Just a few days after an overnight storm caused damage at Kasting Park this past spring, members of the Seymour Noon Lions Club helped city workers with cleanup.
The club then applied for a grant through the Indiana Lions Foundation to help defray costs associated with storm damage to the city sports facilities at the park, and in July, a $1,000 check was presented to Seymour Parks and Recreation Department Director Stacy Findley and Program Director Chad Keithley.
Later, club Secretary Christy Nolan was talking to Past International Director Linda Tincher about the damage at the park, and Tincher informed her of the Community Recovery Grant available through the Lions Clubs International Foundation.
According to lionsclubs.org, that grant is intended to aid districts interested in supporting short-term cleanup and repair efforts in situations where other organizations have already addressed immediate needs. The objective is for Lions to focus on select groups with specific unmet needs where gaps in relief services have been identified in the community. Grants awarded provide up to $20,000.
Tincher was pleasantly surprised to recently learn the Seymour Noon Lions Club received the maximum amount to again help the city.
“I was aware of it, Christy wasn’t aware of it, so we just made a few phone calls, and they said, ‘Everything you’re telling us fits the bill,’ so I said, ‘Good. We’ll file the paperwork,’” Tincher said. “I’ve got to tell you we were all shocked when we got the maximum amount. We’ll take what they give us.”

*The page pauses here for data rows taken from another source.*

Computed values

InSn2I5 in I4/mcm; r2SCAN meta-GGA; density 5.27 g/cm³; energy above competing phases 29 meV/atom; cohesive energy 2.41 eV/atom
BaCaNI in R-3m; r2SCAN+rVV10 with independent particles and HSE06's gap, where absorption reaches 1 per μm (remark: 0.56 eV above the gap); photon energy at which absorption reaches 1 per μm 2.78 eV
Li2BaS2 in I4/mmm; r2SCAN+rVV10; density 3.57 g/cm³; energy above competing phases 14 meV/atom; cohesive energy 4.20 eV/atom
AgScSe2 in P63mc; r2SCAN+rVV10; calculated least direct gap 1.75 eV
SrNi12B6 in R-3m; a learned potential, at 300 K with vibrations, on a structure that the potential relaxed and DFT didn't; volume at 300 K with vibrations by a learned potential 10.30 Å³ per atom; vs expt.: volume 10.42 Å³/atom (diffraction)
Rb4Na2Zn2O5 in C2/m; r2SCAN+rVV10; net magnetic moment 0.00 μB/atom
KAg3O2 in Fd-3m; r2SCAN meta-GGA; net magnetic moment 0.00 μB/atom
ThAg2 in P6/mmm; r2SCAN meta-GGA; calculated band gap 0.00 eV
K4SeS in P4/mmm; r2SCAN meta-GGA; formation energy -1.28 eV/atom
Bi2CdTe4 in R-3m; HSE06 hybrid DFT; calculated least direct gap 0.79 eV
WMo2S6 in Cm; HSE06 hybrid DFT; calculated least direct gap 1.39 eV
AgScS2 in C2221; r2SCAN+rVV10; lowest optical vibration at Γ 26 cm⁻¹; highest vibration at Γ, with the longitudinal shift 381 cm⁻¹
TlAg5CdSe4 in Cm; r2SCAN meta-GGA; electronic permittivity 11.49
YSeI in Pmmn; r2SCAN+rVV10; density 4.65 g/cm³; energy above competing phases -10 meV/atom; cohesive energy 4.78 eV/atom
AlTaO4 in I41md, temperature: 300; Boltzmann equation in PET-MAD, on a structure that the potential relaxed and DFT didn't; share of the lattice thermal conductivity that is tunnelling between modes at 300 K by the Boltzmann equation in a learned potential 5 %; share of the heat-carrying phonons' scattering that is by four-phonon collisions at 300 K by the Boltzmann equation in a learned potential 5 %; free path beyond which half of the heat is carried at 300 K by the Boltzmann equation in a learned potential 26.1 nm
MoO2 in I41/amd; r2SCAN meta-GGA; net magnetic moment 0.00 μB/atom
NbBr5 in C2/m; HSE06 hybrid DFT; calculated least direct gap 2.46 eV
GaTeCl in P63mc; HSE06 hybrid DFT; calculated band gap 2.49 eV
SrPd2Al2 in I4/mmm; isotropic Eliashberg theory in PBEsol; superconducting temperature by isotropic Eliashberg theory 0.5 K
CaSi2H4I2 in C2/m; rev-vdW-DF2; volume 21.4 Å³/atom
NaZnNb3O9 in Cc; HSE06 hybrid DFT; calculated band gap 3.84 eV
ScMgSn in I4/mmm; r2SCAN meta-GGA; volume 22.9 Å³/atom
RbW4S8 in P-1, wavelength: 633, thickness: 10; r2SCAN+rVV10; least plasma energy over polarisations 0.09 eV; ratio of the second-greatest to the greatest of the three principal plasma energies 0.14; width of the clear window above the lowest plasmon 0.00 eV; reflectance at 633 nm 23 %; plasmonic quality −ε1/ε2 at 633 nm 0.00; lightness L* 58
ZrTc in Pm-3m; DFT (PBEsol); phonon-limited resistivity at 300 K 7.2 μΩ cm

Computed values

Si-terminated bare CoSi2(111) surface (outermost trilayer Si-Co-Si), surface Si atom (bonded to 3 Co and 2 Si, and to B of the adsorbate; level with the adsorbate-free surface's top heavy atom) beside reacted B2H6 (split into B2H5 (on Co and Si) and H (on Co)), coverage 0.91 × 10¹⁴ cm⁻² / r²SCAN+rVV10 (remark: other products may be lower) / shortest bond length Si-Co 2.23 Å / longest bond length Si-Co 2.34 Å / shortest bond length Si-Si 2.57 Å / longest bond length Si-Si 2.59 Å / bond length Si-B (to the adsorbate) 1.98 Å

formula, space group, theory, result
TiBaSe3, P4mm, r2SCAN, average volume per atom 26.2 Å3/atom
Cd3Zn2SSe4, Imm2, HSE06, calculated band-gap energy 1.87 eV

Calculated properties

[r2SCAN+U] orthorhombic Mo₄O₁₁ (Pmc2₁): abs(P(EF)) = 5 %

Calculated properties

When Li2CuW2O8 [P-1] (+3% uniaxial strain along [100], other dimensions held) is calculated with DFT (PBE), the average nearest-neighbor distance is 1.892 Å, the shortest Li–neighbor distance in the first coordination shell is 2.028 Å and the longest Li–X distance (X = first-shell neighbor) is 2.155 Å.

Q: What does r²SCAN+U give for CdMn2SnO6 in R3?
A: The mean Bader basin volume V_Bader of Cd is 14.1 Å3, the mean Bader basin volume V_Bader of Mn is 8.2 Å3, the mean Bader basin volume V_Bader of Sn is 10.4 Å3 and the mean Bader basin volume V_Bader of O is 12.4 Å3.

Task: estimate the r²SCAN+rVV10 result for C16H24Mn2N2O10 in P-1.
Answer: mean Bader basin volume V_Bader of N 10.9 Å3, mean Bader basin volume V_Bader of H 6.1 Å3, mean Bader basin volume V_Bader of Mn 10.6 Å3, mean Bader basin volume V_Bader of C 7.2 Å3 and mean Bader basin volume V_Bader of O 16.0 Å3

Task: estimate the r²SCAN result for monoclinic LaPO4.
Answer: mean Bader basin volume V_Bader of La 17.6 Å3, mean Bader basin volume V_Bader of P 2.8 Å3 and mean Bader basin volume V_Bader of O 14.2 Å3

Q: What does r²SCAN give for LaNiRuSi2 in I-4m2?
A: The mean Bader basin volume V_Bader of La is 20.4 Å3, the mean Bader basin volume V_Bader of Ni is 13.8 Å3, the mean Bader basin volume V_Bader of Ru is 19.6 Å3 and the mean Bader basin volume V_Bader of Si is 15.7 Å3.

Q: What does r²SCAN+rVV10 give for KH2SI in Pmma?
A: The mean Bader basin volume V_Bader of K is 23.1 Å3, the mean Bader basin volume V_Bader of H is 7.0 Å3, the mean Bader basin volume V_Bader of S is 34.3 Å3 and the mean Bader basin volume V_Bader of I is 58.5 Å3.

Task: estimate the r²SCAN result for V5Cr4 in I4/mmm.
Answer: mean Bader basin volume V_Bader of V 11.9 Å3 and mean Bader basin volume V_Bader of Cr 13.4 Å3

Task: estimate the r²SCAN+U result for Sr2Fe2(PO4)3F2 in P-1.
Answer: mean Bader basin volume V_Bader of Sr 17.2 Å3, mean Bader basin volume V_Bader of Fe 7.3 Å3, mean Bader basin volume V_Bader of P 2.8 Å3, mean Bader basin volume V_Bader of O 15.4 Å3 and mean Bader basin volume V_Bader of F 13.8 Å3

Task: estimate the r²SCAN+rVV10 result for C4H4O6Pb in P212121.
Answer: mean Bader basin volume V_Bader of Pb 21.1 Å3, mean Bader basin volume V_Bader of H 3.4 Å3, mean Bader basin volume V_Bader of C 5.3 Å3 and mean Bader basin volume V_Bader of O 14.5 Å3

Q: What does r²SCAN give for TiW5 in Cmmm?
A: The mean Bader basin volume V_Bader of Ti is 9.5 Å3 and the mean Bader basin volume V_Bader of W is 17.1 Å3.

Q: What does r²SCAN give for Ba2HgZnO2Se2 in P3m1?
A: The mean Bader basin volume V_Bader of Ba is 26.7 Å3, the mean Bader basin volume V_Bader of Hg is 25.7 Å3, the mean Bader basin volume V_Bader of Zn is 15.0 Å3, the mean Bader basin volume V_Bader of O is 17.6 Å3 and the mean Bader basin volume V_Bader of Se is 33.0 Å3.

Q: What does r²SCAN+rVV10 give for CdIn2Se4 in P-42m?
A: The mean Bader basin volume V_Bader of Cd is 21.9 Å3, the mean Bader basin volume V_Bader of In is 21.0 Å3 and the mean Bader basin volume V_Bader of Se is 34.0 Å3.

Q: What does r²SCAN give for VNi2B4 in Immm?
A: The mean Bader basin volume V_Bader of V is 7.8 Å3, the mean Bader basin volume V_Bader of Ni is 9.2 Å3 and the mean Bader basin volume V_Bader of B is 7.2 Å3.

Q: What does r²SCAN give for LaMn4Sn6 in I-42m?
A: The mean Bader basin volume V_Bader of La is 24.4 Å3, the mean Bader basin volume V_Bader of Mn is 14.2 Å3 and the mean Bader basin volume V_Bader of Sn is 27.5 Å3.

Task: estimate the r²SCAN+rVV10 result for C8H24N4O20P4 in P-1.
Answer: mean Bader basin volume V_Bader of C 6.4 Å3, mean Bader basin volume V_Bader of H 3.3 Å3, mean Bader basin volume V_Bader of P 3.0 Å3, mean Bader basin volume V_Bader of O 16.9 Å3 and mean Bader basin volume V_Bader of N 12.2 Å3

Q: What does r²SCAN give for Y3NiAl2 in Pnma?
A: The mean Bader basin volume V_Bader of Y is 18.7 Å3, the mean Bader basin volume V_Bader of Ni is 25.8 Å3 and the mean Bader basin volume V_Bader of Al is 30.3 Å3.

Task: estimate the r²SCAN result for YCuMg30O32 in P4/mmm.
Answer: mean Bader basin volume V_Bader of Y 11.0 Å3, mean Bader basin volume V_Bader of Cu 10.6 Å3, mean Bader basin volume V_Bader of Mg 4.5 Å3 and mean Bader basin volume V_Bader of O 14.2 Å3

Findley said the money will be earmarked for new siding and gutters for the building used for concessions and another building that houses a press box and restrooms and also for new bleachers.
Overall, she estimated the total damage caused by the May storm to be upwards of $100,000. The concrete block walls of two dugouts collapsed, fencing was damaged, roofs, siding and gutters on the two buildings were damaged and trees were damaged.
The park was closed for 10 days due to insurance purposes, and no baseball or softball tournaments, games or practices were conducted there until everything was cleaned up and repaired.
“We had it assessed by our insurance agent, and the park was built in the ’90s, so we were reimbursed for the roof by our insurance and then also some loss of revenue,” Findley said. “But insurance didn’t cover gutter damage or any of the siding damage. It was all 30 years old, and so it needed to be replaced, especially if we’re having the roof replaced.”
The department had to figure out how to make the uncovered repairs because it wasn’t in the budget due to it being an unexpected expense.
“This wasn’t something that we had planned for, but then also, this is one of our most high-traffic sports complexes,” Findley said. “During the week, it accommodates our rec league baseball as well as adult kickball and youth kickball and tons of practices. Then on the weekends, it’s home to our travel baseball and softball. For this park to have had this much damage, so many people were relying on this park to open back up.”
Fortunately, the Lions Club was able to provide more financial assistance.
“Whenever Christy reached out, that gave us an opportunity to say, ‘OK, we can turn something that was unexpected, something bad into a revitalization.’ It’s like, ‘Something good is going to come out of this storm,’” Findley said. “With the grant money, we were able to turn something bad into something great. The park will actually be better now after the storm than what it was prior.”
Other volunteers in the community stepped up, too. That included a group from Emmanuel Church in Seymour painting the two dugouts after they were rebuilt.
Royalty Companies of Indiana Inc. of Seymour recently put the new roofs on the buildings and then started on the new siding and also secured fencing. Beavers Masonry of Medora rebuilt the dugouts.
Remaining work includes new backstops and bleachers.